The Joaquin Arias of first base. Photo by Bill Zarchy.

Photo by Bill Zarchy.

Giants first basemen Brandon Belt has an official 2014 salary, settling with the club for $2.9 million in his first year of arbitration. It took the 25-year-old flying down to Florida for his hearing before a deal was reached late Tuesday night.

The deal was expected, as the Giants haven’t had an arbitration case since 2004. The contract figure is slightly more than the midpoint of $2.82 million, as Belt asked for $3.6 million and the Giants offered $2.05 million.

Belt is a Super Two, having enough service time to jump his way into the arbitration process without playing a full three seasons. This cost the Giants a little over $2 million in the grand scheme of things, but Belt’s production has been more than enough to justify him being on the big-league roster for quite some time.

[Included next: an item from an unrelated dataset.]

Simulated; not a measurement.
{"property": "adsorption energy", "adsorbate": "MoF6", "adsorbate_name": "molybdenum hexafluoride", "adsorbate_formula": "F6Mo", "surface": "a free sheet of graphene", "series": ["Adsorption of compounds of Mo on a free sheet of graphene, changing the ligands", "Adsorption of the compounds MF6 on a free sheet of graphene, changing the central atom M", "Adsorption of MoF6 on layered materials, changing the material"], "definition": "The energy of the slab with one adsorbate, less those of the relaxed clean slab and the free adsorbate, so that a negative one means binding. It has no zero-point, thermal or spin–orbit term.", "method": "Plane-wave PAW DFT, with a dipole correction and Gaussian smearing of 0.2 eV, extrapolated to none. r²SCAN+rVV10 relaxed the slabs at a cutoff of 570 eV with a shifted 3×3 mesh. rev-vdW-DF2 and RPBE-D3 are self-consistent single points on those structures, at 510 eV. D3 is the dftd3 library's, with zero damping for RPBE. The free adsorbate is in a box, at Γ with 0.01 eV of smearing. The DFT code's cutoffs are the middle of a smooth edge, and its single points have its search for lower electronic states. Its runs with the adsorbate are spin-polarised, with a free moment.", "slab": "The sheet has the bulk crystal's lattice, and one atom is held so that it can't drift. Its cell has 50 C, and one adsorbate on one side, which is 0.77 per nm².", "search": "The learned potential PET-MAD with D3 and another learned potential proposed poses from 240 starts and 48 further moves. DFT took a few steps in 4 trials, and went on to relax 2. The search was for the whole molecule, and didn't look for its reactions, whose products may lie much lower. Starts were put in contact, so a barrier may lie between the gas and a structure here.", "known_errors": "Against 9 measured energies of hydrocarbons, N₂ and CO on graphite or graphene, r²SCAN+rVV10 passed our check. It missed them by 0.01 eV on average (3% of their mean), and changes between like cases by 0.02 eV (7%). The other methods' errors in the energies were 6% in rev-vdW-DF2 and 6% in RPBE-D3. None of those adsorbates had F or Mo, so this case counts as unchecked. In 76 adsorptions of molecules on silicon and, less often, its oxide and nitride, mostly weak ones, the mean differences from our values corrected to CCSD(T) were 8% (0.05 eV) for r²SCAN+rVV10, 10% for rev-vdW-DF2, 12% for ωB97M-V, 15% for RPBE-D3 and 17% for HSE06-D3. In 70 random cases, two searches that were at least as thorough as this one differed by over 0.05 eV in five (by up to 1.2 eV, or about 50%), and in a sixth only one of them found a minimum with the molecule whole. So a lower structure is missed in a few per cent or more. In 25 cases, 1.3 to 2 times the area moved the energy by 0.02 eV on average (1%), and 0.19 at most. In 27 cases on nine crystalline faces, a slab half as thick again moved it by 0.01 eV on average (1%) and 0.08 at most, but on rutile TiO₂(110) the thickness moved it by up to 0.3 eV (12%).", "adsorption_energy_eV": {"r²SCAN+rVV10": -0.61, "rev-vdW-DF2": -0.55, "RPBE-D3": -0.58}, "agreement": "The 3 functionals agree on the sign. They span 0.06 eV, or 10% of r²SCAN+rVV10's value.", "log10_of_the_desorption_rate_per_s": {"about": "Only an estimate, which takes the binding energy for the barrier. Its prefactor of 1e16 per second is assumed, and could be off by two or three powers of ten. Each 0.1 eV of error in the energy is about another, and r²SCAN+rVV10 mostly binds too strongly, so the true rate is probably higher, and may lie outside the range. A reaction may come first.", "150 °C": {"r²SCAN+rVV10": 9, "range_over_the_functionals": [9, 9]}, "300 °C": {"r²SCAN+rVV10": 11, "range_over_the_functionals": [11, 11]}}, "in_r²SCAN+rVV10": {"geometry": {"about": "A bond here is a distance within 0.4 Å of the sum of two covalent radii, or 0.3 Å with H.", "binding": "No atom of it is within bonding distance of the surface, and it has no ordinary hydrogen bond.", "pair_that_comes_nearest_to_a_bond_ang": {"adsorbate Mo to surface C": 3.94}, "height_of_its_lowest_F_over_the_outermost_C_ang": 2.83, "its_most_changed_bonds_free_and_adsorbed_ang": {"Mo–F": [[1.829, 1.861], [1.829, 1.861], [1.829, 1.86], [1.829, 1.84]]}, "largest_move_in_the_slab_but_for_H_ang": {"C": 0.02}, "shortest_distance_to_its_periodic_images_ang": 9.63}, "parts_of_the_energy_eV": {"straining_the_slab": 0.0, "straining_the_adsorbate": 0.06, "joining_the_two_in_those_shapes": -0.67}, "rVV10's_term_within_the_whole_eV": -0.2, "bader_charges_e": {"net_on_the_adsorbate's_atoms": -0.39}, "dipole_of_the_free_adsorbate_debye": 0.0, "work_function_clean_and_covered_eV": [4.27, 5.97], "moments_muB": {"free_adsorbate": 0.0, "clean_slab": 0.0, "slab_with_the_adsorbate": 0.38, "of_which_on_the_adsorbate_by_hirshfeld": 0.37}, "structure": {"about": "In Å, from the slab's nearest atom, with z along the outward normal.", "cell_ang": [[12.274, 0.0, 0.0], [-6.137, 10.629, 0.0], [0.0, 0.0, 21.0]], "adsorbate": ["Mo 0.00 2.82 3.93", "F -1.32 2.06 4.95", "F 1.31 3.58 2.85", "F 1.32 2.05 4.95", "F 0.01 4.34 4.96", "F -0.01 1.31 2.84", "F -1.30 3.59 2.85"], "nearest_atoms_of_the_slab": ["C 0.00 0.00 0.00", "C 2.45 4.25 0.00", "C -2.45 4.25 0.00", "C -1.23 0.71 0.00", "C 1.23 0.71 0.00", "C 2.45 2.83 0.00", "C -2.45 2.83 0.00", "C -1.23 4.96 0.00", "C 1.23 4.96 0.00", "C -1.23 2.13 -0.01", "C 1.23 2.13 -0.01", "C 0.00 4.25 -0.01", "C 0.00 2.83 -0.01"]}}, "orbital_levels_from_the_vacuum_eV": {"about": "An empty level within 1.2 eV of the vacuum is left out.", "r²SCAN+rVV10": {"free_adsorbate": {"highest_filled": -11.13, "lowest_empty": -6.26}}}, "runs_below": "They are those on the slab with its adsorbate, and any that ran out of memory. The references' had like inputs, and are left out with their warnings. The first steps were stopped after six on purpose, which the DFT code can call a failure.", "run_times": ["relaxations with a learned potential, and not DFT (57 atoms): 30 s on one shared H100.", "search for poses with the learned potential PET-MAD-S 1.6.0 and D3 (57 atoms): 704 s on 16 vCPUs (AMD EPYC).", "r²SCAN+rVV10 first steps from several poses in the DFT code (57 atoms): 880 s on 8 vCPUs (Intel Xeon).", "r²SCAN+rVV10 relaxation, 3 runs (57 atoms): 66 to 335 s each on 8 vCPUs (AMD EPYC).", "r²SCAN+rVV10 single point, 2 runs (57 atoms): 344 to 1,328 s each on 8 vCPUs (AMD EPYC, Intel Xeon).", "rev-vdW-DF2 and RPBE single points (57 atoms): 1,104 s on 8 vCPUs (Intel Xeon)."]}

It still might behoove the Giants to seek a multi-year deal for Belt, who isn’t a free-agent until 2018. Last season was a coming-out party for the young first baseman, who clubbed 17 home runs and finished with a 142 OPS+. FanGraphs lists Belt’s 2013 season as the sixth best for any Major League first baseman, accruing 4.0 fWAAR.

The Braves’ Freddie Freeman — though eighteen months younger than Belt — is on a similar career path. Freeman’s 2013 OPS+ of 144 garnered him an All-Star spot and some MVP votes, and one of the larger contracts handed out to a pre-free agent player this off-season. Atlanta signed him to an eight-year, $135 million contract earlier this month.

Belt’s value — though not his park-adjusted OPS+ — may be hidden by the vastness of AT&T Park. The greatest stadium of all-time is playing as more of a pitcher’s park every season, depressing offensive totals in its confines. But even if park adjustments were completely mitigated, Belt would still a valuable commodity as the days of thumping first baseman creep farther into the distance.

The Giants would be smart to lock Belt up on a much cheaper deal than Freeman’s, giving a bit of cost certainty to what could be a perennial top-flight first baseman.